As Ken Hall was in many of the hero takes that were used, Weta also had to do remove and clean up work before compositing in the digital Pogo. The most complex removal work was when Hall/Pogo was hugging a character such as “when Pogo’s hugging Vanya (Ellen Page) in the first episode,” white recalls. “That took a bit of work, integrating her hugging against him with the shape of his head and the jacket he was wearing.” The jacket on Pogo was different from what Hall was wearing on the sound stage.

Pogo was lit with both HDRs captured from set and creatively adjusted ‘hero’ lighting. The production LIDAR scanned the sets. The Pogo shots were rendered in Weta’s Manuka Renders. As the show was for Netflix, it was posted at 4K resolution from footage shot primarily on the Alexa 65.

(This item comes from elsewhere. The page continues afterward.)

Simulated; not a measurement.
{"formula": "Zn2Al7", "space_group": "P-31m", "property": "plasma frequency and Fermi velocity", "method": {"name": "r²SCAN", "program": "The DFT code and BoltzTraP2 26.3.1", "known_error": "In our tests on 28 metals, its plasma frequencies missed the measured ones by 13% in the median and were mostly too high, most of all in the magnets Fe and FeSn, at 1.7 and 2.6 times the measured."}, "notes": ["BoltzTraP2 interpolated the bands from 3456 irreducible k-points. The sums over the Fermi surface are at 300 K, without spin–orbit coupling. The plasma frequency is Drude's, unscreened. All electrons are taken to have one mean free path λ, which isn't calculated. Correlations that make electrons heavier are left out."], "structure": {"cell": {"a": 4.885, "c": 6.838}, "sites": [["Zn", "2c", "1/3", "2/3", 0], ["Al", "1a", 0, 0, 0], ["Al", "6k", 0.3347, 0, 0.3321]], "relaxed_in": "r²SCAN", "starting_structure": "a calculated one from the Alexandria database"}, "values": {"plasma_frequency_eV": 10.84, "rms_fermi_velocity_1e5_m_per_s": 14.3, "resistivity_times_mean_free_path_1e-16_ohm_m2": 6.25, "lowest_plasma_frequency_eV": 10.74, "highest_plasma_frequency_eV": 10.89, "resistivity_times_mean_free_path_along_best_axis_1e-16_ohm_m2": 6.2, "resistivity_times_mean_free_path_along_worst_axis_1e-16_ohm_m2": 6.37}, "ground_state": {"method": "r²SCAN", "program": "dft", "energy_above_hull_meV_per_atom": 27, "magnetic_order": "none"}, "notes_on_the_results": {"notes": ["The plasma frequency is 10.89 eV in the ab plane and 10.74 along c, with a root mean square of 10.84. On their own k-mesh, these sums have 0.34 states per eV and atom at the Fermi level.", "The resistivity times λ is 6.20 × 10⁻¹⁶ Ω m² in the ab plane and 6.37 along c, with a harmonic mean of 6.25."]}, "run_times": {"this_property": ["r²SCAN single point with band energies (9 atoms, 384 k-points, bands at 80 k-points): 8 s on 4 vCPUs (AMD EPYC).", "r²SCAN single point with band energies, 9 runs (9 atoms, 384 k-points): from 6 s (bands at 185 k-points) to 18 s (bands at 1,728 k-points) on 16 vCPUs (AMD EPYC), summing to 90 s.", "BoltzTraP2, band interpolation and Boltzmann transport, 4 runs (9 atoms): from 16 s (6 bands, 80 irreducible k-points) to 23 s (7 bands, 1,233 irreducible k-points) on 4 vCPUs (AMD EPYC), summing to 77 s.", "BoltzTraP2, band interpolation and Boltzmann transport (9 atoms, 7 bands, 3,456 irreducible k-points): 52 s on 32 vCPUs (AMD EPYC).", "Together these used 57 vCPU-minutes."]}}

Unlike the Planet of the Apes films, The Umbrella Academy had a relatively short post-production period so more of the Weta pipeline had to be done in parallel said White, “for example, as soon as we got the plates with Ken Hall, we would match, move him and pass that off to the lighters to start working out the lighting. While they were doing this, we would still be working on animation. So instead of waiting till animation had been completed and then passing that to the lighters, we would start lighting immediately. As soon as the animation was ready, the editing team could drop it in, so all of departments ran in parallel to be more efficient.”

In all, Weta did about 150 shots in Series One. “To be honest, it was a really fun show” concludes White. “The crew that worked on this show had a fun time because we had problems to solve, and we could focus on making them look good. We had good tools and a strong history of making similar characters…It is a fun, quirky show and a really enjoyable project”.